■ EXERCISE AIM
According to the text about alerts and incidents, which severity level does the number 4 stand for?

■ EXCERPTED TEXT
++++++

The Alert severity range is the same as Event
- 6: Critical
- 5: Major
- 4: Minor
- 3: Warning
- 2: Informational
- 1: Indeterminate
Alerts have state which can be Open, Clear, or Closed. Note that the Alert state can go from Clear back to Open if new related events arrive during the same time window.
Alerts Groups: An alert group is a group of two or more alerts that Cloud Pak for AIOps has correlated together because the underlying analytics have determined that these alerts belong together. Alerts can be added to an alert group because of one or more of these factors:
Correlation Type | Example |
---|---|
Scope-based correlation: the alerts occur on a user defined scope. | An administrator defines a ScopeID based on properties that define the scope for how alerts are grouped. Any alerts that match the scope and occur within a default time window are then automatically grouped together. An example would be where an alert storm occurs on the london145.acme.com server. All of the alerts in that storm will be grouped together as they match the alert.resource.location= london145.acme.com, and they occur within the default time window. These alerts are grouped into a scope-based subgroup. |
Temporal correlation: The system continually analyzes past alerts to determine which alerts tend to frequently co-occur. When these alerts occur together again, they are correlated. | A "Latency" alert on a server is regularly followed by a "Ping response time high" alert on that same server. These alerts are grouped into a temporal subgroup. |
Topological correlation: the alerts occur on resources within a predefined section of your network topology. | If there is a predefined section of the network that groups together a specific switch and all the nodes that depend on that switch, then any alerts occurring on that specific switch or the nodes connected to it are grouped together. These alerts are grouped into a topological subgroup. |
Incidents: Incidents represent the context which is currently severely impacting IT Operations. This includes all alerts that are related to the incident ranked by probable cause and information about how the affected topology resources are related. The creation and evolution of incidents are informed by alerts. Incidents help build the understanding of the current situation and also can drive the remediation steps by suggesting runbooks that can help with the solution of the problem.

++++++

■ RECORDS PROVIDED
Relaxed point defects in AgGaGe2O6 (C2/c)

Each is one defect in a periodic cell, named by the atoms that it adds and removes. Nearby atoms may have rearranged, and its site needn't be the most stable one. Unless it was free, the lattice is the bulk crystal's, which may come from another functional.

O in place of one Ge atom (Ag8Ga8Ge15O49, charge -4), loosely relaxed in r2SCAN:
80
Lattice="-9.9854 0 0.0313 -1.6437 8.9597 5.2634 1.6437 8.9597 -5.2634" pbc="T T T"
O -7.722 9.467 -4.73
Ga -8.712 8.146 -3.942
O -0.355 7.087 -3.782
Ag -4.226 7.261 -3.825
Ge -1.642 9.922 -3.658
O -2.164 11.59 -3.614
O -5.208 11.753 -3.503
O 0.029 9.718 -3.167
O -2.692 8.91 -2.682
O -0.663 4.602 -2.576
O -5.418 8.845 -2.643
O -0.545 13.446 -2.468
O -7.74 4.456 -2.381
O -3.378 3.763 -1.962
O -8.292 8.26 -1.957
O -3.399 12.93 -1.844
Ge -1.671 3.555 -1.557
Ge -6.532 8.146 -1.569
Ag -4.642 10.651 -1.477
Ge -1.71 12.55 -1.461
O -3.028 6.422 -1.447
O -8.04 10.92 -1.372
O -6.365 15.213 -1.434
Ga -4.607 5.314 -1.286
Ag -9.34 6.215 -1.318
Ga -9.554 9.757 -1.251
Ga -4.68 14.312 -1.22
Ag -9.523 15.198 -1.224
O -3.333 15.639 -1.214
Ge -2.5 8.058 -1.127
Ge -7.549 12.552 -1.086
O -6.083 6.506 -1.046
O -1.101 10.993 -0.957
Ge -7.5 3.362 -0.85
O -0.79 8.241 -0.686
O -5.744 3.88 -0.57
O -5.862 12.736 -0.577
O -3.334 0.516 -0.101
O -3.532 8.931 0.008
O -6.334 9.098 -0.042
O -1.486 13.547 0.049
O -1.401 4.13 0.108
O -8.549 4.47 0.107
O -8.655 13.228 0.116
O -7.252 2.117 0.515
O -4.07 5.165 0.714
O -9.158 9.602 0.674
O -4.289 14.166 0.74
O -3.891 11.456 1.028
O -8.916 6.903 1.071
Ge -7.449 9.767 1.127
Ge -2.577 14.437 1.131
Ge -2.357 5.187 1.165
Ag -5.319 7.222 1.232
O -9.014 15.721 1.161
Ag -9.803 2.48 1.289
Ga -10.373 8.081 1.313
Ga -5.338 3.831 1.404
O -1.831 6.816 1.369
Ag -0.511 11.695 1.36
Ga -5.435 12.564 1.365
Ge -3.301 9.89 1.547
Ge -8.285 5.383 1.641
O -6.913 11.353 1.644
Ge -8.422 14.161 1.637
O -1.621 9.474 1.915
O -6.541 5.352 1.997
O -6.685 14.059 2.023
O -7.207 8.652 2.476
O -4.514 8.997 2.5
O -9.448 4.412 2.614
O -9.956 8.201 3.263
O -9.898 10.982 3.503
O -2.822 10.851 3.602
Ge -8.256 8.013 3.776
Ga -11.184 9.649 3.965
Ge -4.255 8.25 4.103
Ag -6.7 10.673 4.107
O -2.545 8.109 4.388
O -7.629 8.795 5.149

O in place of one Ge atom (Ag8Ga8Ge15O49, charge -1, atomic moments summing to 0.9 μB), relaxed in r2SCAN:
80
Lattice="-9.9854 0 0.0313 -1.6437 8.9597 5.2634 1.6437 8.9597 -5.2634" pbc="T T T"
O -7.724 9.521 -4.719
Ag -4.507 7.436 -4.012
Ga -8.729 8.141 -3.957
O -0.314 7.042 -3.783
Ge -1.682 9.814 -3.761
O -5.201 11.639 -3.321
O 0.008 9.725 -3.25
O -2.706 8.821 -2.733
O -5.381 8.783 -2.565
O -7.758 4.452 -2.54
O -0.675 4.584 -2.491
O -0.583 13.412 -2.492
O -8.309 8.299 -1.967
O -3.422 3.747 -1.934
O -3.373 12.763 -1.863
Ge -1.704 3.528 -1.505
Ge -6.588 8.082 -1.526
Ag -4.578 10.541 -1.499
O -3.027 6.405 -1.383
O -8.046 10.962 -1.425
Ge -1.674 12.574 -1.375
O -3.135 15.432 -1.416
Ga -4.593 5.318 -1.277
Ag -9.441 6.282 -1.321
Ga 0.407 9.782 -1.319
Ag -9.481 15.203 -1.291
Ga -4.634 14.303 -1.204
Ge -2.49 8.045 -1.145
Ge -7.508 12.574 -1.09
Ge -7.525 3.486 -1.026
O -6.136 6.44 -1.027
O -1.123 10.958 -1.041
O -6.16 15.474 -1.014
O -0.781 8.25 -0.693
O -5.817 12.764 -0.608
O -5.835 3.772 -0.516
O -3.513 9.03 -0.074
O -6.214 0.181 -0.046
O -8.605 4.465 -0.002
O -6.336 9.076 -0.038
O -8.623 13.37 0.022
O -1.439 13.48 0.147
O -1.428 4.099 0.163
O -4.114 5.148 0.704
O -9.145 9.622 0.655
O -4.243 14.171 0.745
O -7.598 2.23 0.946
O -8.831 6.964 1.117
Ge -7.444 9.826 1.107
O -3.88 11.464 1.094
Ge -2.389 5.206 1.163
Ge -2.545 14.385 1.203
O -8.892 15.854 1.237
O -3.917 2.478 1.289
Ag -5.408 7.184 1.261
Ga -10.364 8.099 1.299
Ag -9.872 2.424 1.35
Ga -5.278 3.789 1.42
O -1.823 6.827 1.366
Ag -0.459 11.624 1.359
Ga -5.4 12.602 1.352
Ge -8.311 5.365 1.513
Ge -3.295 9.875 1.531
O -6.944 11.45 1.536
Ge -8.376 14.233 1.568
O -1.6 9.516 1.915
O -6.646 14.168 2.016
O -6.625 5.239 2.055
O -4.432 8.894 2.474
O -9.393 4.45 2.598
O -7.159 8.832 2.561
O -9.942 8.227 3.264
O -9.791 10.943 3.619
O -2.842 10.823 3.702
Ge -8.25 8.18 3.804
Ga -1.226 9.659 3.92
Ge -4.172 8.087 4.049
Ag -6.456 10.707 4.049
O -2.467 8.087 4.429
O -5.102 9.115 5.138

O in place of one Ge atom (Ag8Ga8Ge15O49, charge -3, atomic moments summing to 0.9 μB), loosely relaxed in r2SCAN:
80
Lattice="-9.9854 0 0.0313 -1.6437 8.9597 5.2634 1.6437 8.9597 -5.2634" pbc="T T T"
O -7.721 9.46 -4.735
Ga -8.713 8.137 -3.948
O -0.356 7.095 -3.783
Ag -4.212 7.272 -3.821
Ge -1.624 9.922 -3.692
O -2.151 11.585 -3.701
O -5.177 11.703 -3.469
O 0.043 9.728 -3.188
O -2.683 8.943 -2.69
O -0.675 4.611 -2.558
O -5.356 8.785 -2.595
O -0.56 13.474 -2.463
O -7.746 4.445 -2.383
O -3.389 3.773 -1.953
O -8.283 8.265 -1.964
O -3.391 12.873 -1.836
Ge -1.683 3.551 -1.549
O -3.078 6.475 -1.506
Ge -6.547 8.111 -1.542
Ag -4.621 10.596 -1.55
O -8.022 10.916 -1.384
Ge -1.69 12.575 -1.424
O -6.347 15.224 -1.44
Ga -4.603 5.302 -1.281
Ag -9.357 6.22 -1.307
Ga -9.551 9.769 -1.262
O -3.319 15.61 -1.273
Ga -4.668 14.292 -1.226
Ag -9.509 15.202 -1.222
Ge -2.498 8.083 -1.134
Ge -7.543 12.55 -1.08
O -6.095 6.481 -1.023
O -1.083 11.007 -0.968
Ge -7.502 3.379 -0.848
O -0.784 8.251 -0.702
O -5.749 3.841 -0.557
O -5.851 12.735 -0.58
O -3.381 0.442 -0.117
O -6.107 17.743 -0.052
O -3.526 9.019 -0.037
O -6.33 9.095 -0.041
O -1.402 4.125 0.116
O -8.547 4.474 0.116
O -8.658 13.237 0.109
O -1.484 13.559 0.079
O -7.308 2.128 0.589
O -4.072 5.174 0.696
O -9.15 9.603 0.665
O -4.304 14.215 0.747
O -3.889 11.487 1.044
O -8.892 6.926 1.085
Ge -7.447 9.777 1.13
Ge -2.359 5.192 1.162
Ag -5.336 7.207 1.246
Ge -2.584 14.444 1.153
O -8.984 15.737 1.188
Ag -9.787 2.465 1.291
O -1.846 6.833 1.311
Ga -10.376 8.09 1.295
Ga -5.305 3.824 1.403
Ag -0.498 11.682 1.378
Ga -5.44 12.571 1.37
Ge -3.298 9.915 1.548
O -6.92 11.369 1.629
Ge -8.428 14.156 1.637
Ge -8.29 5.396 1.651
O -1.615 9.493 1.904
O -6.544 5.297 2.001
O -6.69 14.074 2.029
O -7.204 8.717 2.531
O -4.501 8.978 2.472
O -9.44 4.406 2.615
O -9.972 8.201 3.25
O -2.836 10.844 3.602
O -9.871 10.966 3.551
Ge -8.282 8.013 3.772
Ga -11.199 9.643 3.959
Ge -4.245 8.223 4.073
Ag -6.717 10.641 4.142
O -2.538 8.102 4.377

Ag in place of one O atom (Ag9Ga8Ge16O47, charge +1), loosely relaxed in r2SCAN:
80
Lattice="-9.9854 0 0.0313 -1.6437 8.9597 5.2634 1.6437 8.9597 -5.2634" pbc="T T T"
O -1.937 8.932 -5.172
O -7.575 9.806 -4.57
O -0.24 6.998 -4.066
Ge -5.819 10.019 -4.113
O -7.115 7.137 -4.033
Ag -3.811 7.159 -3.85
Ga -8.693 8.211 -3.945
Ge -1.734 9.841 -3.598
O -0.01 9.597 -3.254
O -0.525 4.619 -2.579
O -2.86 8.896 -2.6
O -7.79 13.185 -2.62
O -0.586 13.39 -2.614
O -5.768 9.37 -2.419
O -3.297 3.907 -1.985
O -3.376 12.753 -1.963
O -8.386 8.288 -1.937
Ge -1.597 3.704 -1.519
Ge -6.657 8.166 -1.506
Ge -1.677 12.532 -1.519
O -6.098 6.518 -1.395
O -1.218 10.847 -1.38
O -2.975 15.394 -1.441
Ge -7.487 3.623 -1.254
Ga -4.598 5.322 -1.309
Ag -9.514 6.342 -1.268
O -3.059 6.45 -1.341
Ga 0.378 9.714 -1.273
Ga -4.532 14.265 -1.273
Ag 0.303 15.241 -1.295
Ag -4.503 10.792 -1.206
Ge -2.597 8.088 -1.023
O -8.079 10.885 -0.966
Ge -7.52 12.538 -0.985
O -5.996 15.496 -1.008
O -5.813 3.824 -0.692
O -0.87 8.233 -0.626
O -5.809 12.765 -0.597
O -8.612 4.507 -0.182
O -8.546 13.608 -0.032
O -1.367 4.497 0.063
O -6.451 8.811 0.138
O -3.648 8.94 0.111
O -1.383 13.295 0.06
O -4.209 5.124 0.666
O -9.231 9.466 0.734
O -4.142 14.131 0.666
Ge -2.509 5.331 1.123
Ge -7.515 9.855 1.097
Ge -2.429 14.309 1.084
O -3.986 2.439 1.159
O -3.883 11.468 1.204
Ag -0.616 2.633 1.33
Ga -5.425 3.682 1.321
Ga -0.598 8.159 1.335
Ag -10.336 11.595 1.303
Ga -5.395 12.638 1.333
Ag -5.316 7.187 1.356
O -7.204 2.871 1.473
Ge -8.216 4.811 1.505
O -8.87 6.601 1.486
O -2.045 6.963 1.488
Ge -8.284 14.45 1.538
Ge -3.39 9.858 1.648
O -6.904 11.418 1.591
O -6.577 5.254 2.017
O -1.665 9.658 2
O -6.59 14.12 1.963
O -9.408 13.512 2.52
O -7.319 8.856 2.63
O -4.466 8.998 2.764
Ge -8.399 7.476 2.99
O -10.016 8.185 3.253
O -9.686 10.972 3.661
Ag -5.865 10.857 3.85
Ga -11.185 9.837 3.991
O -2.774 11.002 3.961
Ge -4.115 8.043 4.275
O -2.398 8.359 4.593
Ag -7.513 9.158 4.944

Ag in place of one O atom (Ag9Ga8Ge16O47, charge +3), loosely relaxed in r2SCAN:
80
Lattice="-9.9854 0 0.0313 -1.6437 8.9597 5.2634 1.6437 8.9597 -5.2634" pbc="T T T"
O -7.549 9.429 -4.52
Ge -6.133 8.391 -4.247
Ag -3.408 7.155 -3.957
Ga 0.969 8.213 -3.9
Ge -1.758 9.891 -3.792
Ag -6.291 11.289 -3.737
O -0.387 6.97 -3.636
O -0.074 9.709 -3.239
O -7.566 13.109 -2.685
O -5.63 8.813 -2.59
O -2.874 9.29 -2.565
O -3.182 12.722 -1.988
O -3.377 3.893 -1.93
O -8.407 8.239 -1.945
Ge -1.663 3.587 -1.554
O -3.106 6.671 -1.562
Ag -4.627 10.748 -1.567
Ge -1.487 12.685 -1.457
Ge -6.73 8.016 -1.39
Ag 0.393 15.303 -1.362
Ga -4.517 5.412 -1.349
O -7.922 10.804 -1.324
Ga -4.466 14.16 -1.318
Ag 0.247 6.327 -1.195
O -6.171 6.372 -1.222
Ga -9.573 9.809 -1.238
Ge -2.573 8.266 -1.118
O -1.154 2.015 -0.97
O -8.134 2.178 -1.007
Ge -7.534 3.826 -1.003
O -0.946 11.104 -1.024
Ge -7.406 12.44 -0.996
O -5.656 12.655 -0.663
O -0.87 8.391 -0.634
O -5.812 3.804 -0.549
O -1.345 4.649 -0.105
O -8.506 13.518 -0.119
O -6.447 17.412 -0.088
O -3.658 9.14 -0.021
O -1.262 13.719 -0.026
O -8.493 4.835 0.096
O -6.421 8.854 0.136
O -3.689 17.821 0.052
O -4.081 5.324 0.611
O -4.093 14.088 0.631
O -9.199 9.654 0.727
O -3.839 2.543 0.993
Ge -2.368 5.456 1.072
Ge -7.486 9.882 1.12
Ge -2.414 14.289 1.186
O -8.797 15.866 1.214
Ag -0.687 2.765 1.334
Ga -5.106 3.873 1.284
O -6.976 11.553 1.26
Ga -5.349 12.632 1.347
Ag -5.405 7.177 1.37
Ga -0.498 8.286 1.353
Ag -0.439 11.679 1.376
O -1.967 7.096 1.46
O -3.798 11.563 1.462
Ge -8.237 14.178 1.504
O -8.84 7.117 1.585
Ge -3.371 9.886 1.565
Ge -8.236 5.444 1.805
O -6.536 14.167 1.92
O -6.534 4.9 1.994
O -1.675 9.749 2.057
O -2.113 4.497 2.567
O -4.5 9.074 2.646
O -9.371 13.397 2.589
O -7.265 9.125 2.728
O -2.114 13.338 2.655
Ge -8.357 7.903 3.41
O -10.085 8.384 3.369
O -7.785 6.225 3.662
O -4.775 6.517 3.686
Ag -6.337 10.8 3.97
Ge -4.241 8.118 4.121
Ga -11.242 9.874 4.057
O -2.563 8.267 4.663

Ag in place of one O atom (Ag9Ga8Ge16O47, charge -1), loosely relaxed in r2SCAN:
80
Lattice="-9.9854 0 0.0313 -1.6437 8.9597 5.2634 1.6437 8.9597 -5.2634" pbc="T T T"
O -7.442 9.677 -4.539
O -0.368 7.153 -4.186
Ga -8.628 8.196 -3.925
Ge -5.738 10.042 -3.94
Ag -4.058 7.146 -3.829
Ge -1.575 10.015 -3.377
O 0.154 9.654 -3.228
O -5.48 11.67 -3.221
O -0.656 4.809 -2.737
O -5.584 8.835 -2.546
O -2.699 8.956 -2.529
O -3.361 3.978 -2.009
O -8.325 8.16 -1.948
O -3.415 12.86 -1.903
Ge -1.616 3.679 -1.761
Ge -1.675 12.626 -1.683
O -3.236 6.606 -1.481
Ge -6.635 8.032 -1.399
O -7.923 10.794 -1.418
O -1.053 10.995 -1.417
Ga -4.654 5.311 -1.266
Ag -9.543 6.223 -1.272
Ga -9.461 9.73 -1.254
Ga -4.658 14.226 -1.346
Ag -9.535 15.233 -1.327
Ag -4.556 10.715 -1.189
Ge -7.517 12.46 -1.191
O -3.161 15.504 -1.198
Ge -7.517 3.581 -1.093
O -6.214 6.366 -1.131
Ge -2.515 8.097 -0.909
O -0.766 8.368 -0.668
O -5.806 3.671 -0.598
O -5.861 12.675 -0.582
O -1.422 4.437 -0.109
O -8.644 13.185 -0.004
O -1.46 13.398 -0.047
Ag -5.517 0.396 0.111
O -3.329 0.409 0.13
O -8.56 4.333 0.101
O -6.349 8.915 0.118
O -3.539 9.162 0.113
O -4.2 5.156 0.624
O -4.323 14.155 0.628
O -9.118 9.629 0.721
Ge -2.577 14.443 0.87
Ge -2.485 5.361 0.96
O -9.019 6.812 1.007
O -8.975 15.783 1.045
Ag -0.43 2.66 1.134
O -2.037 7.058 1.051
Ga -10.342 8.113 1.327
Ge -7.432 9.695 1.292
Ag -0.504 11.631 1.253
Ga -5.473 12.627 1.328
Ga -5.531 3.65 1.392
Ag -5.262 7.193 1.438
O -3.815 2.686 1.532
O -3.81 11.554 1.481
Ge -8.44 14.186 1.465
Ge -8.331 5.333 1.658
O -6.833 11.298 1.67
O -6.539 5.239 1.837
Ge -3.277 9.886 1.756
O -1.543 9.6 1.992
O -6.751 14.055 1.981
O -9.537 4.31 2.538
O -2.269 4.746 2.625
O -7.228 8.629 2.686
O -9.499 13.424 2.65
O -4.345 8.914 2.801
O -9.957 8.169 3.283
O -8.017 6.049 3.543
O -9.621 10.922 3.714
Ag -5.805 10.878 3.805
O -2.65 11.027 3.852
Ge -8.292 7.787 3.956
Ga -11.062 9.741 3.984
Ge -4.085 8.111 4.453
O -2.334 8.369 4.601

Ag in place of one O atom (Ag9Ga8Ge16O47, charge +2, atomic moments summing to 0.9 μB), loosely relaxed in r2SCAN:
80
Lattice="-9.9854 0 0.0313 -1.6437 8.9597 5.2634 1.6437 8.9597 -5.2634" pbc="T T T"
O -7.552 9.696 -4.489
Ag -4.043 7.308 -4.058
O -7.195 6.997 -3.999
O -0.32 7.049 -4.039
Ge -5.847 9.866 -3.972
Ga -8.728 8.148 -3.907
Ge -1.7 9.827 -3.691
O -5.377 11.56 -3.682
O 0.001 9.596 -3.244
O -2.852 8.923 -2.701
O -7.74 13.144 -2.681
O -0.501 4.627 -2.584
O -0.554 13.446 -2.594
O -5.605 9.012 -2.42
O -3.269 3.953 -1.963
O -8.39 8.248 -1.909
O -3.337 12.747 -1.948
Ge -1.571 3.786 -1.464
O -3.142 6.51 -1.453
Ge -1.636 12.572 -1.493
Ge -6.69 8.023 -1.419
Ga -4.608 5.317 -1.285
Ga 0.381 9.732 -1.277
O -1.142 10.911 -1.279
Ga -4.527 14.245 -1.282
Ag 0.331 15.261 -1.283
Ge -7.422 3.53 -1.21
Ag -9.527 6.319 -1.225
O -6.203 6.373 -1.165
Ag -4.565 10.797 -1.236
O -1.033 2.17 -1.075
Ge -2.614 8.115 -1.123
O -7.983 10.825 -1.025
Ge -7.481 12.502 -1.041
O -6.014 15.513 -1.048
O -5.754 3.713 -0.654
O -0.906 8.262 -0.632
O -5.789 12.773 -0.605
O -8.584 4.375 -0.153
O -8.555 13.521 -0.081
O -3.648 9.017 0
O -1.33 4.696 0.059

++++++

■ ANSWER SPACE
Minor